◆ Work to complete: When the line containing "Sb 6.486 0.001 20.321" appears in the entries below, begin printing there and stop after the line containing "Sb 6.36 0.036 26.867"; print each of those lines exactly and no other line.

◆ Working data:

· · · · ·

Relaxed structures: Li2MgAg4Cd

In Li2MgAg4Cd, a fraction x of the Cd atoms was replaced by Zn. Every composition used one cell of 16 atoms with 2 of these sites, and the atoms and the lattice relaxed.

Li2MgAg4Cd (C2/m), relaxed in PBE:
{"group": "C2/m", "cell": {"a": 8.04, "b": 4.645, "c": 8.047, "beta": 109.39}, "sites": [["Ag", "4i", 0.1228, 0.5, 0.8687], ["Ag", "4i", 0.1266, 0, 0.38], ["Cd", "2a", 0, 0, 0], ["Li", "4i", 0.2487, 0.5, 0.2461], ["Mg", "2d", 0, 0.5, 0.5]]}

Li2MgAg4Zn (C2/m), relaxed in PBE:
{"group": "C2/m", "cell": {"a": 7.875, "b": 4.547, "c": 7.882, "beta": 109.47}, "sites": [["Ag", "4i", 0.1212, 0, 0.3643], ["Ag", "4i", 0.1276, 0.5, 0.883], ["Li", "4i", 0.2499, 0, 0.7495], ["Mg", "2d", 0, 0.5, 0.5], ["Zn", "2a", 0, 0, 0]]}

Relaxed structures: Pd2In3

In Pd2In3, every In atom was replaced by Mg, Al or Pb. Each began in the structure of Pd2In3, and the atoms and the lattice relaxed within its symmetry.

Pd2In3 (P-3m1), relaxed in PBEsol (VASP):
{"group": "P-3m1", "cell": {"a": 4.529, "c": 5.527}, "sites": [["In", "1a", 0, 0, 0], ["In", "2d", "1/3", "2/3", 0.6441], ["Pd", "2d", "1/3", "2/3", 0.148]]}

Pd2In3 (P-3m1), relaxed in PBE (SIESTA):
{"group": "P-3m1", "cell": {"a": 4.643, "c": 5.642}, "sites": [["In", "1a", 0, 0, 0], ["In", "2d", "1/3", "2/3", 0.6425], ["Pd", "2d", "1/3", "2/3", 0.1469]]}

Pd2Pb3 (P-3m1), unstable to distortion according to a learned potential, relaxed in PBE (SIESTA):
{"group": "P-3m1", "cell": {"a": 4.807, "c": 6.224}, "sites": [["Pb", "1a", 0, 0, 0], ["Pb", "2d", "1/3", "2/3", 0.6564], ["Pd", "2d", "1/3", "2/3", 0.1659]]}

Pd2Mg3 (P-3m1), held on the lattice of Pd2In3, relaxed in PBEsol (VASP):
{"group": "P-3m1", "cell": {"a": 4.529, "c": 5.527}, "sites": [["Mg", "1a", 0, 0, 0], ["Mg", "2d", "1/3", "2/3", 0.6535], ["Pd", "2d", "1/3", "2/3", 0.1443]]}

Relaxed structures: GaAlP2

In GaAlP2, every P atom was replaced by N, As or Sb. Each began in the structure of GaAlP2, and the atoms and the lattice relaxed within its symmetry.

GaAlAs2 (P3m1), held on the lattice of GaAlP2, relaxed in PBEsol (VASP):
{"group": "P3m1", "cell": {"a": 3.847, "c": 6.334}, "sites": [["Al", "1b", "1/3", "2/3", 0.9998], ["As", "1b", "1/3", "2/3", 0.3745], ["As", "1c", "2/3", "1/3", 0.8743], ["Ga", "1c", "2/3", "1/3", 0.5014]]}

Relaxed structures: In0.1875Ga0.8125As0.25Sb0.75/In0.4375Al0.25Ga0.3125As0.1875Sb0.8125 on GaSb(001)

Each layer is strained to the substrate's lattice, and an alloy is one quasirandom cell.

Bulk In0.4375Al0.25Ga0.3125As0.1875Sb0.8125, strained in its (001) plane (4 Al, 3 As, 5 Ga, 7 In and 13 Sb atoms), relaxed in r2SCAN+rVV10:
32
Lattice="8.6394 0 0 0 8.6394 0 0 0 12.6479" pbc="T T T"
In 0.044 4.396 0.695
Al 4.28 4.418 0.651
Al 4.291 8.54 0.651
Ga 0.049 8.564 0.665
Sb 6.474 8.571 2.141
Sb 6.365 4.379 2.238
Sb 2.188 0.034 2.255
Sb 2.283 4.272 2.355
Al 2.224 2.127 3.882
In 6.414 2.128 3.859
In 2.29 6.502 4.019
In 6.327 6.507 4.018
Sb 0.085 2.161 5.411
Sb 8.627 6.478 5.542
Sb 4.23 2.14 5.628
As 4.308 6.496 5.733
Al 4.289 4.417 7.118
Ga 4.286 8.557 7.125
In 0.029 0.033 7.192
In 0.031 4.287 7.202
Sb 6.366 0.043 8.725
Sb 6.378 4.271 8.755
Sb 2.271 8.597 8.823
Sb 2.26 4.373 8.855
Ga 2.225 2.15 10.275
Ga 6.408 2.141 10.277
Ga 2.192 6.504 10.454
In 6.459 6.494 10.457
Sb 0.001 2.079 11.727
As 0.115 6.572 11.842
Sb 4.314 2.159 11.867
As 4.211 6.481 11.927

A superlattice of the two layers (7 Al, 10 As, 25 Ga, 16 In and 38 Sb atoms), relaxed in r2SCAN:
96
Lattice="8.6394 0 0 0 8.6394 0 0 0 37.0937" pbc="T T T"
Ga 4.28 4.355 0.632
Ga 0.046 4.268 0.713
In 0.139 0.048 0.818
Ga 4.196 8.625 0.821
Sb 6.464 4.205 2.123
Sb 6.407 0.112 2.266
Sb 2.188 4.326 2.251
As 2.249 0.016 2.391
Ga 2.2 6.551 3.737
Ga 2.135 2.119 3.77
Ga 6.531 2.201 3.83
In 6.453 6.436 3.759
As 0.021 2.238 5.152
Sb 4.319 2.16 5.304
Sb 0.1 6.403 5.3
Sb 4.234 6.49 5.412
Ga 0.037 4.176 6.731
In 0.009 0.141 6.762
Ga 4.297 4.279 6.842
Ga 4.31 0.047 6.881
Sb 2.154 4.243 8.331
Sb 6.492 4.264 8.304
Sb 6.418 0.042 8.431
Sb 2.219 0.052 8.448
Ga 2.176 6.43 9.798
Ga 6.458 6.445 9.817
Ga 2.185 2.191 9.975
Ga 6.447 2.183 9.977
As 0.018 2.226 11.241
Sb 0.009 6.391 11.269
As 4.286 2.169 11.352
Sb 4.302 6.448 11.382
Ga 0.017 4.189 12.712
In 0.094 0.097 12.789
Ga 4.212 0.128 12.799
Ga 4.303 4.169 12.809
As 2.241 0.058 14.324
Sb 6.389 0.118 14.279
Sb 6.52 4.161 14.252
Sb 2.122 4.267 14.304
Ga 2.183 6.587 15.662
Ga 2.089 2.06 15.82
In 6.453 6.459 15.801
Ga 6.573 2.131 15.927
As 0.037 2.041 17.28
Sb 4.301 2.156 17.311
Sb 0.134 6.584 17.306
Sb 4.176 6.48 17.378
Ga 0.05 0.094 18.836
In 0.075 4.22 18.816
Al 4.293 0.026 18.863
Al 4.249 4.292 18.855
Sb 6.486 0.001 20.321
Sb 2.178 0.099 20.441
Sb 6.388 4.336 20.366
Sb 2.261 4.232 20.551
Al 2.219 2.133 22.115
In 6.405 2.153 22.073
In 2.266 6.516 22.141
In 6.349 6.502 22.117
Sb 0.076 2.171 23.612
Sb 8.62 6.481 23.688
Sb 4.229 2.146 23.827
As 4.313 6.495 23.834
Al 4.29 4.44 25.261
Ga 4.289 8.534 25.266
In 0.027 0.025 25.352
In 0.033 4.307 25.37
Sb 6.36 0.036 26.867
Sb 6.369 4.281 26.899
Sb 2.272 4.383 27.001
Sb 2.277 8.591 26.967
Ga 6.401 2.141 28.406
Ga 2.232 2.152 28.412
Ga 2.199 6.504 28.595
In 6.454 6.497 28.594
Sb 8.635 2.084 29.85
Sb 4.32 2.16 30.008
As 0.111 6.564 29.958
As 4.216 6.491 30.066
Al 4.298 4.428 31.422
Al 4.293 8.542 31.443
Ga 0.047 8.555 31.409
In 0.024 4.404 31.468
Sb 6.495 8.563 32.907
Sb 2.163 0.026 33.008
Sb 6.362 4.405 33.038
Sb 2.283 4.295 33.087
Al 2.19 2.146 34.579
In 6.441 2.12 34.609
In 2.279 6.5 34.777
In 6.332 6.539 34.829
Sb 0.106 2.219 36.173
Sb 4.201 2.106 36.281
Sb 0.008 6.416 36.349
As 4.28 6.541 36.501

· · · · ·

◆ Answer to the problem:
Sb 6.486 0.001 20.321
Sb 2.178 0.099 20.441
Sb 6.388 4.336 20.366
Sb 2.261 4.232 20.551
Al 2.219 2.133 22.115
In 6.405 2.153 22.073
In 2.266 6.516 22.141
In 6.349 6.502 22.117
Sb 0.076 2.171 23.612
Sb 8.62 6.481 23.688
Sb 4.229 2.146 23.827
As 4.313 6.495 23.834
Al 4.29 4.44 25.261
Ga 4.289 8.534 25.266
In 0.027 0.025 25.352
In 0.033 4.307 25.37
Sb 6.36 0.036 26.867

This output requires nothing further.